We also asked why, if only one young American in three attained a four-year college degree by age 25, it made sense to make the college prep curriculum the default for everyone, as several states were doing. We challenged the assertions of economists that all the well-paying jobs in our society soon would be reserved only for people with at least a four-year college degree.

In the years since the report’s release, the conversation has moved from “college for all” to all students leaving high school college- and career-ready. The “and” in this phrase represents a significant shift, at least rhetorically, for it acknowledges that we no longer expect students to choose between college and career. The new challenge for American high schools is to prepare all students for both, especially if by “college” we now mean some form of postsecondary education or training, including apprenticeship, which former U.S. Labor Secretary Tom Perez liked to characterize as “college without the debt.”

College Credentials

One of the things confusing about the college and career ready goal is that these two ambitions are not symmetrical. The reason we want students to leave high school “college ready” is that we hope all students will enroll in some form of postsecondary education or training soon after graduation. In fact, the enormous growth in dual enrollment and other early college strategies speaks to the growing movement to get as many students as possible started on postsecondary education while still in high school.

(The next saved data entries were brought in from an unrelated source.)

Relaxed structures: HfTi2C

One point defect at a time was put into HfTi2C: Ti vacancy; Hf vacancy; O interstitial. The perfect cell has 36 atoms. Its lattice was held, and the atoms relaxed.

A neutral Ti vacancy in HfTi2C (Cmmm), 36-atom cell, relaxed in r2SCAN:
{"group": "Amm2", "cell": {"a": 9.265, "b": 13.849, "c": 8.761}, "sites": [["C", "2b", 0.5, 0, 0.8318], ["C", "4c", 0.1739, 0, 0.8378], ["C", "4e", 0.5, 0.1665, 0.3331], ["C", "8f", 0.1645, 0.1656, 0.3358], ["Hf", "2b", 0.5, 0, 0.3291], ["Hf", "4c", 0.1696, 0, 0.3173], ["Hf", "4e", 0.5, 0.1672, 0.8342], ["Hf", "8f", 0.1662, 0.1667, 0.8382], ["Ti", "2a", 0, 0, 0.9813], ["Ti", "4c", 0.3294, 0, 0.6711], ["Ti", "4c", 0.3371, 0, 0.9983], ["Ti", "4d", 0, 0.1548, 0.4984], ["Ti", "4d", 0, 0.1716, 0.1717], ["Ti", "8f", 0.3339, 0.1692, 0.1731], ["Ti", "8f", 0.3344, 0.1671, 0.4936]]}

A neutral Ti vacancy in HfTi2C (Cmmm), 36-atom cell, relaxed in PBEsol:
{"group": "Amm2", "cell": {"a": 9.184, "b": 13.731, "c": 8.67}, "sites": [["C", "2b", 0.5, 0, 0.8306], ["C", "4c", 0.1724, 0, 0.8367], ["C", "4e", 0.5, 0.1665, 0.3332], ["C", "8f", 0.1644, 0.1658, 0.3359], ["Hf", "2b", 0.5, 0, 0.3296], ["Hf", "4c", 0.1697, 0, 0.318], ["Hf", "4e", 0.5, 0.1672, 0.8335], ["Hf", "8f", 0.1661, 0.1667, 0.8383], ["Ti", "2a", 0, 0, 0.9841], ["Ti", "4c", 0.3287, 0, 0.6691], ["Ti", "4c", 0.3371, 0, 0.9983], ["Ti", "4d", 0, 0.1537, 0.4999], ["Ti", "4d", 0, 0.1714, 0.1709], ["Ti", "8f", 0.3336, 0.1687, 0.1721], ["Ti", "8f", 0.3343, 0.1671, 0.4951]]}

A neutral Hf vacancy in HfTi2C (Cmmm), 36-atom cell, relaxed in r2SCAN:
{"group": "Cmmm", "cell": {"a": 8.761, "b": 13.849, "c": 9.265}, "sites": [["C", "2b", 0, 0.5, 0], ["C", "4i", 0, 0.1682, 0], ["C", "4l", 0, 0.5, 0.3336], ["C", "8n", 0, 0.1652, 0.3287], ["Hf", "4i", 0, 0.3355, 0], ["Hf", "4k", 0, 0, 0.3368], ["Hf", "8n", 0, 0.332, 0.3342], ["Ti", "4h", 0.1626, 0.5, 0.5], ["Ti", "8o", 0.1584, 0.5, 0.1673], ["Ti", "8q", 0.1608, 0.1663, 0.5], ["Ti", "16r", 0.1613, 0.1677, 0.1639]]}

A neutral Hf vacancy in HfTi2C (Cmmm), 36-atom cell, relaxed in PBEsol:
{"group": "Cmmm", "cell": {"a": 8.67, "b": 13.731, "c": 9.184}, "sites": [["C", "2b", 0, 0.5, 0], ["C", "4i", 0, 0.167, 0], ["C", "4l", 0, 0.5, 0.3334], ["C", "8n", 0, 0.1653, 0.3296], ["Hf", "4i", 0, 0.3346, 0], ["Hf", "4k", 0, 0, 0.3355], ["Hf", "8n", 0, 0.3321, 0.3342], ["Ti", "4h", 0.1637, 0.5, 0.5], ["Ti", "8o", 0.1597, 0.5, 0.167], ["Ti", "8q", 0.162, 0.1662, 0.5], ["Ti", "16r", 0.1623, 0.1676, 0.1643]]}

A neutral O interstitial in HfTi2C (Cmmm), 36-atom cell, relaxed in r2SCAN:
{"group": "P2/m", "cell": {"a": 8.194, "b": 9.265, "c": 8.194, "beta": 115.37}, "sites": [["C", "1d", 0.5, 0, 0], ["C", "2j", 0.5, 0.3334, 0], ["C", "2m", 0.1515, 0, 0.3271], ["C", "4o", 0.1675, 0.333, 0.3347], ["Hf", "1c", 0, 0, 0.5], ["Hf", "2k", 0, 0.3342, 0.5], ["Hf", "2m", 0.3487, 0, 0.1845], ["Hf", "4o", 0.3367, 0.3335, 0.1701], ["O", "1g", 0.5, 0, 0.5], ["Ti", "2n", 0.006, 0.5, 0.1721], ["Ti", "2n", 0.3278, 0.5, 0.4954], ["Ti", "2n", 0.3375, 0.5, 0.84], ["Ti", "4o", 0.0072, 0.1681, 0.1714], ["Ti", "4o", 0.3273, 0.1651, 0.4983], ["Ti", "4o", 0.3372, 0.1675, 0.8414]]}

A neutral O interstitial in HfTi2C (Cmmm), 36-atom cell, relaxed in PBEsol:
{"group": "P2/m", "cell": {"a": 8.12, "b": 9.184, "c": 8.12, "beta": 115.46}, "sites": [["C", "1d", 0.5, 0, 0], ["C", "2j", 0.5, 0.3337, 0], ["C", "2m", 0.1518, 0, 0.3269], ["C", "4o", 0.1672, 0.3331, 0.3343], ["Hf", "1c", 0, 0, 0.5], ["Hf", "2k", 0, 0.3339, 0.5], ["Hf", "2m", 0.3479, 0, 0.1831], ["Hf", "4o", 0.3362, 0.3337, 0.1697], ["O", "1g", 0.5, 0, 0.5], ["Ti", "2n", 0.0048, 0.5, 0.1706], ["Ti", "2n", 0.3285, 0.5, 0.496], ["Ti", "2n", 0.3367, 0.5, 0.8388], ["Ti", "4o", 0.0053, 0.1683, 0.1697], ["Ti", "4o", 0.3272, 0.1649, 0.4985], ["Ti", "4o", 0.3362, 0.1676, 0.8406]]}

Although some percentage of high school graduates may need to go straight to work after high school for financial reasons, we do not want or expect most students to do so. Virtually all jobs created during the recovery from the last recession have been filled by people with at least some postsecondary education, and labor market projections continue to tell us that without some postsecondary credential, young people will be consigned to low-wage, low-skill jobs with limited opportunities for upward mobility.

Today, even the 20 percent or so of students who concentrate on career and technical education and graduate with one or more industry certifications have gotten the mes-sage that high school is no longer enough. Consequently, in my home state, Massachusetts, our popular and highly regarded regional vocational high schools typically have higher graduation and postsecondary enrollment rates than many of the surrounding high schools in their regions, and this pattern is hardly unique to Massachusetts.

If by “career ready” we do not mean ready to start a career upon graduation, what do we mean? In Illinois, one of the states in the Pathways Network, the legislature in 2016 passed a comprehensive Postsecondary and Workforce Readiness Act, which required Illinois school districts to adopt an integrated framework outlining what all students should know about both college and career each year from 8th grade through graduation.

One small northern Illinois school district, Hinckley-Big Rock Community Unit School District 429, is implementing this requirement in a distinctive manner. (See related story.)

Suburbs Too
So what is the argument for including all students in a career-readiness strategy? At one level, it’s pretty simple: We want all students to aspire to get launched on a career path at whatever point they leave the education system, not just be focused on getting a job.

In order to do that, we need to expose all young people in a systematic way to the world of work and careers, beginning at least as early as the middle grades, so they can understand the intersection between their own interests and strengths, the range of occupations that match those interests and strengths, and the education and training pathways that can lead them there.

Some may ask whether this form of career readiness is really essential for those suburban districts where virtually all students say they are heading off to four-year institutions. I argue yes. Given the rising costs of four-year colleges and universities and the no-longer guaranteed return on investment, most parents would applaud a school district that helped its students develop enough of a career plan to choose colleges and majors with at least one eye on the labor market outcomes of their graduates.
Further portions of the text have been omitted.